Your assignment: Transcribe the records below exactly as written, from the opening line through the line that contains "Ba3ReH7 & P63/mmc".

Data for the task START

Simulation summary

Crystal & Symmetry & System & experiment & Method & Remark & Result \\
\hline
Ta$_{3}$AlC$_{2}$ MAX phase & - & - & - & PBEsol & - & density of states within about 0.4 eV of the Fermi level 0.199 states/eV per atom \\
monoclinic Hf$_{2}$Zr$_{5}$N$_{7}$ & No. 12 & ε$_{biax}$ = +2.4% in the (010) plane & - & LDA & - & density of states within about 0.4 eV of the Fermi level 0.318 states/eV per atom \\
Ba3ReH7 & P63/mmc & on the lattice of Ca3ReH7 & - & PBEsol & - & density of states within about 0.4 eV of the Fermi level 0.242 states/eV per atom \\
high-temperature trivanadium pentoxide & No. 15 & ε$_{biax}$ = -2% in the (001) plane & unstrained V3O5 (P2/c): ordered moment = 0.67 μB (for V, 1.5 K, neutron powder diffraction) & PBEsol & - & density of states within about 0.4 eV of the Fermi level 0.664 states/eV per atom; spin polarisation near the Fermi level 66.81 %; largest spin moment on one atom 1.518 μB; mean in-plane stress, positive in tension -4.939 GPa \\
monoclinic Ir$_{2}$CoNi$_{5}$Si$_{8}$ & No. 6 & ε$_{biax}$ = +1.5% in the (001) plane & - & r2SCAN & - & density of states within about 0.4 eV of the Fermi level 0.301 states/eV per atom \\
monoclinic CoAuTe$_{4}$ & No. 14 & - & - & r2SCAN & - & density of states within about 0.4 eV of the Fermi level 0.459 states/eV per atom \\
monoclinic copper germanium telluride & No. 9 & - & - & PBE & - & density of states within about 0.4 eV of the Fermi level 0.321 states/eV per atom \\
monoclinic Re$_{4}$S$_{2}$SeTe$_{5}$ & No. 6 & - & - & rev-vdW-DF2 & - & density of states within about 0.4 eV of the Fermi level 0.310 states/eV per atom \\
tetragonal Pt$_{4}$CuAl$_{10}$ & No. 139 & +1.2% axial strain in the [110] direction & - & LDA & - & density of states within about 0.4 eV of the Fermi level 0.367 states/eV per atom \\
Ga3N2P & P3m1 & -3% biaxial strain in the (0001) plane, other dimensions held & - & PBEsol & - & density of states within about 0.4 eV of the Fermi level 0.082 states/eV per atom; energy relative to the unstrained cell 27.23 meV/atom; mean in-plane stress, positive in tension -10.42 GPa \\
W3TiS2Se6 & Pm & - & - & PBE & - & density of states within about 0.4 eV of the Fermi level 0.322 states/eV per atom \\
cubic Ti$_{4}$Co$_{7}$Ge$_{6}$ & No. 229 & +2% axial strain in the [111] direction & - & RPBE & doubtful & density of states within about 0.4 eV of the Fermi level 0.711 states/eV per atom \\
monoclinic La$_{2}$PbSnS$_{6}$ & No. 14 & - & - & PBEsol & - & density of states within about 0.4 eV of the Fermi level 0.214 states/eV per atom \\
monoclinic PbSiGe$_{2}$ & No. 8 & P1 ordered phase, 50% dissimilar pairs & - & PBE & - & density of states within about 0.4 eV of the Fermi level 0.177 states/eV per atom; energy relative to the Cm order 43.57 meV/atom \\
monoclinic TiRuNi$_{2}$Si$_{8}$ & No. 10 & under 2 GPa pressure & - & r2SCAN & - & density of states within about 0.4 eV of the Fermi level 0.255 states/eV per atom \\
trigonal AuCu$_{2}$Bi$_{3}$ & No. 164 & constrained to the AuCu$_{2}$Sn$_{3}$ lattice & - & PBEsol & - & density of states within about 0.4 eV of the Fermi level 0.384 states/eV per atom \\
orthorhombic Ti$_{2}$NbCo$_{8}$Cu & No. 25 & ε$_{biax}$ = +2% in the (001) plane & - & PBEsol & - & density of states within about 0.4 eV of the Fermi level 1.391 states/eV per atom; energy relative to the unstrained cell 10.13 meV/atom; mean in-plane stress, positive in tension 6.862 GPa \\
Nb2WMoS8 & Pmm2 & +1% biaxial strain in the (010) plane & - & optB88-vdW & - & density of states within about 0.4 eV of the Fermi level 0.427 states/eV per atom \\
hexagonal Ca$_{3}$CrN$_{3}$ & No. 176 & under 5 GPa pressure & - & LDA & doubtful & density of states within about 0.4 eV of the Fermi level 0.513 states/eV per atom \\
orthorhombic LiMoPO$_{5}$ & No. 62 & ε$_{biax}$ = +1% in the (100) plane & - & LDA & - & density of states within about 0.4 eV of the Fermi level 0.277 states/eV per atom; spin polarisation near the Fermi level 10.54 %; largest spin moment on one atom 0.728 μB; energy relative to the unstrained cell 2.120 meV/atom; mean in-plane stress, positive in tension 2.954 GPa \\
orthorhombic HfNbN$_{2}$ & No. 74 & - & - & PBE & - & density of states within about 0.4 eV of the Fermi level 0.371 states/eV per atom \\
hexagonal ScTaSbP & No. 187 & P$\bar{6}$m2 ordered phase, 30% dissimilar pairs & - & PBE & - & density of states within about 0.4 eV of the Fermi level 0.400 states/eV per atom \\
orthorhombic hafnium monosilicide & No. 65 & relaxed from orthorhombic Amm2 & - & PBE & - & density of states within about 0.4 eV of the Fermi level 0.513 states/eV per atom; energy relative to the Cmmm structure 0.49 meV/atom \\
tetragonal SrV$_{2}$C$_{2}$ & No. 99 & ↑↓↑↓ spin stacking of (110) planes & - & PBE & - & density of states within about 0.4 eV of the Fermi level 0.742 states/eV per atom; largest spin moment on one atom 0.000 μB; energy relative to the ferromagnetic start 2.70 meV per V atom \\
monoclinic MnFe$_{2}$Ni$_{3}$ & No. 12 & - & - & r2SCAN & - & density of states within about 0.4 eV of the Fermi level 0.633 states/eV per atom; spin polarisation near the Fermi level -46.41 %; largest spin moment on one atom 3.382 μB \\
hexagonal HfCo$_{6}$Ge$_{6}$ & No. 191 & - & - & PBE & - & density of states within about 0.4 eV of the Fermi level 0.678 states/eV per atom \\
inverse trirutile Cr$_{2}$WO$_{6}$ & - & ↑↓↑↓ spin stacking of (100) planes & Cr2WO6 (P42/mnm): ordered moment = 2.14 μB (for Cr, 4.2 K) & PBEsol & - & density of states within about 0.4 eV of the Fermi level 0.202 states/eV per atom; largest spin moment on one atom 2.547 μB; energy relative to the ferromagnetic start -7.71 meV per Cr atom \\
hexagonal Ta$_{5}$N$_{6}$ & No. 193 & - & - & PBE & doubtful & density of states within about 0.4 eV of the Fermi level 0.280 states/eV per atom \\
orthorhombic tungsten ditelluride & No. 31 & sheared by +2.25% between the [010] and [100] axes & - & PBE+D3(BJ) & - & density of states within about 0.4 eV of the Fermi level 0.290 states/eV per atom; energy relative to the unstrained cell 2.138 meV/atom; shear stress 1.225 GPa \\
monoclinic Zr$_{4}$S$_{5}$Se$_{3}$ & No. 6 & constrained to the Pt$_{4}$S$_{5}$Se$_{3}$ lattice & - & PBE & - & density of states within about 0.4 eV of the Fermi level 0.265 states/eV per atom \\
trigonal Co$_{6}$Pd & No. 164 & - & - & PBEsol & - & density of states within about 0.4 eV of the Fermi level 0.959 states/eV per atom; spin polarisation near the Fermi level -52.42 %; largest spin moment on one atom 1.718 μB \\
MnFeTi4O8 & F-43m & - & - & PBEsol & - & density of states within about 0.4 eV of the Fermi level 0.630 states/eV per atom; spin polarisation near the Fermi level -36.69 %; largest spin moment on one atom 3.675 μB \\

Data for the task END

Task answer:
Simulation summary

Crystal & Symmetry & System & experiment & Method & Remark & Result \\
\hline
Ta$_{3}$AlC$_{2}$ MAX phase & - & - & - & PBEsol & - & density of states within about 0.4 eV of the Fermi level 0.199 states/eV per atom \\
monoclinic Hf$_{2}$Zr$_{5}$N$_{7}$ & No. 12 & ε$_{biax}$ = +2.4% in the (010) plane & - & LDA & - & density of states within about 0.4 eV of the Fermi level 0.318 states/eV per atom \\
Ba3ReH7 & P63/mmc & on the lattice of Ca3ReH7 & - & PBEsol & - & density of states within about 0.4 eV of the Fermi level 0.242 states/eV per atom \\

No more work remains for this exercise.